On the face of it, this is all quite obvious. I think most of us admit, in private moments, that French lingerie is better than Yorkshire pudding, for example. A holiday in Tuscany sounds more enticing than a holiday in Torquay. Latins knowing more about the good life than Anglo-Saxons is a cliche as old as viticulture and olive oil production, and anyone who tries to deny it probably has a paranoid complex about the need to keep the Queen on their pound coins as well.

I am not sure if this means that the British lifestyle is, indeed, worse than everybody else's, or if it simply means that they are more self-deprecating than other people. But either way, what worried me about La Folie Anglaise was the tragic contradiction contained in the concept: that a hopeless infatuation for all things Mediterranean was, in fact, every bit as English as grey weather, scones and whipped cream. And it took those horribly sophisticated French to spot it.

In other words - speaking as an Englishman - I am caught in a French- style vice. No matter how crusty I bake my bread, no matter how smelly I cultivate my camembert, no matter how dark I stain my wine carafes and no matter how deeply I gash my kitchen table, all I ever succeed in doing is confirming my fundamental, boorish Englishness.

At this rate I might as well throw away my Italian silk T-shirt collection now and buy a bowler hat, frock-coat and umbrella. You thought that using a pestle and mortar and electric parmesan grater would improve your sex- life? Sorry. Being embarrassed about English cuisine turns out to be nothing more than an essential facet of what it was that made that cuisine so awful in the first place: namely, your Britishness.

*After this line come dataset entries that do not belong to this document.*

Simulation summary

Calculations on Cd2AlPN4 in Pmn21 with GGA-PBEsol (remark: doubtful) yield a static dielectric constant of 11.

With AM05, we obtain for AgZn2InSe4 in I-42m a calculated smallest direct gap of 0.529 eV.

As measured, unstrained YNbO4 (monoclinic fergusonite, C2/c) has a band gap of 4.55 eV (powder, UV-vis diffuse reflectance). Calculations on tetragonal yttrium orthoniobate in I41/a (uniaxial [001] strain of -0.75%) with HSE yield a calculated band gap of 5.4 eV.

Experimentally, Cu2TiTe3 (C2/m) has a volume of 23.34 Å³/atom (diffraction). With GGA-PBEsol, we obtain for Cu2TiTe3 in Imm2 a volume of 26 Å³/atom.

Calculations on Mg2ScNbO6 in R3 with SevenNet-0 (machine-learned potential) (remark: without LO-TO splitting) yield a highest zone-center phonon frequency of 737 cm-1.

With r²SCAN, we obtain for rhombohedral B7NSb6 in R3 a static dielectric constant of 13.

Calculations on tetragonal ordered Sn0.5Ge0.5S2 in P-42c with GGA-PBEsol yield a mean electron effective mass of 0.23 m_e.

With PET-OMAD-S (machine-learned potential), we obtain for YSbS3 in P21/m a bulk modulus of 62 GPa.

With r²SCAN, we obtain for triclinic AlGa3In2P6 in P1 a formation energy of -0.5 eV/atom.

With GGA-PBEsol, we obtain for orthorhombic CuIrTa in Cmcm a density of states within about 0.2 eV of the Fermi level of 0.388 states/eV per atom, a shear modulus (Hill average) of 95.75 GPa, a Young's modulus (Hill average) of 254.6 GPa, a Poisson's ratio (Hill average) of 0.329, a longitudinal speed of sound in a polycrystal of 4.820 km/s and a transverse speed of sound in a polycrystal of 2.432 km/s.

With r²SCAN, we obtain for SrPtSeO6 in P312 a lowest optical phonon at the zone centre (negative if imaginary) of 125.0 cm⁻¹, a mean electronic relative permittivity of 4.303, a long-wavelength refractive index (mean over directions) of 2.074 and a birefringence (extraordinary less ordinary index) of -0.455.

Calculations on orthorhombic B4Nb3 in Immm (under biaxial strain of -0.8% in the (100) plane) with r2SCAN+SOC yield a density of states within about 0.2 eV of the Fermi level of 0.275 states/eV per atom, an energy relative to the unstrained cell of 2.647 meV/atom and a mean in-plane stress, positive in tension of -5.168 GPa.

In experiments on BaO2 (I4/mmm), the volume is 16.52 Å³/atom (diffraction). With HSE, we obtain for CaC2-type barium dioxide a volume of 17 Å³/atom.

With LDA, we obtain for Au2In in I4/mmm a density of states within about 0.2 eV of the Fermi level of 0.314 states/eV per atom and a mean Fermi velocity of 11.11 10⁵ m/s.

Calculations on cubic AgCuInSc in F-43m (+2% (001) biaxial strain, out-of-plane dimension fixed) with PET-OMat-S (machine-learned potential) yield an energy relative to the unstrained cell of 7.997 meV/atom and a mean in-plane stress, positive in tension of 3.374 GPa.

With r²SCAN, we obtain for monoclinic Ba6S2Se3Te in C2/m (under biaxial strain of -3% in the (001) plane) a volume of 35 Å³/atom.

Calculations on CoPtAl2 in Pmc21 with optB88-vdW yield a formation energy of -0.6 eV/atom.

With r²SCAN, we obtain for Ruddlesden-Popper Ba2ZrO4 in I4/mmm (-4.5% biaxial strain in the (001) plane, other dimensions held) (remark: without LO-TO splitting) a highest zone-center phonon frequency of 679 cm-1.

Calculations on D022 vanadium trialuminide (uniaxial [100] strain of -1.6%) with HSE yield a volume of 14 Å³/atom.

Calculations on trigonal AlB2P3 in P3m1 (uniaxial [0001] strain of -1.5%) with r²SCAN yield an energy relative to the unstrained cell of 3.424 meV/atom and a uniaxial stress, positive in tension of -4.969 GPa.

With GGA-PBEsol, we obtain for monoclinic Cd2MgO3SZn in Pm a volume of 16 Å³/atom.

Experiment gives unstrained ZnO (P63mc) a volume of 11.90 Å³/atom (293 K, diffraction). With r2SCAN+D4, we obtain for B4 zinc(II) oxide (under biaxial strain of -1.2% in the (10-10) plane) a volume of 12 Å³/atom.

Calculations on tetragonal CaSc2Se4 in I422 with LDA yield a calculated band gap of 0.9 eV.

With rSCAN, we obtain for monoclinic HKSn in P21/m a calculated band gap of 0.6 eV.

I suppose the only sensible reaction really might be to go out and invest in an electric scone mixer, or lie down in a bed of wet stinging nettles in Dorset; or possibly even to go the whole hog and spend a fortnight holidaying in a boarding house in Torquay. Only by acting British, it seems, will I be able to escape from being British. Only by refusing to eat foie gras have I got any hope of emulating the French.

Confused? Depressed? Me too. Unless of course, the French have got it all wrong. Being British, I find that quite impossible to believe.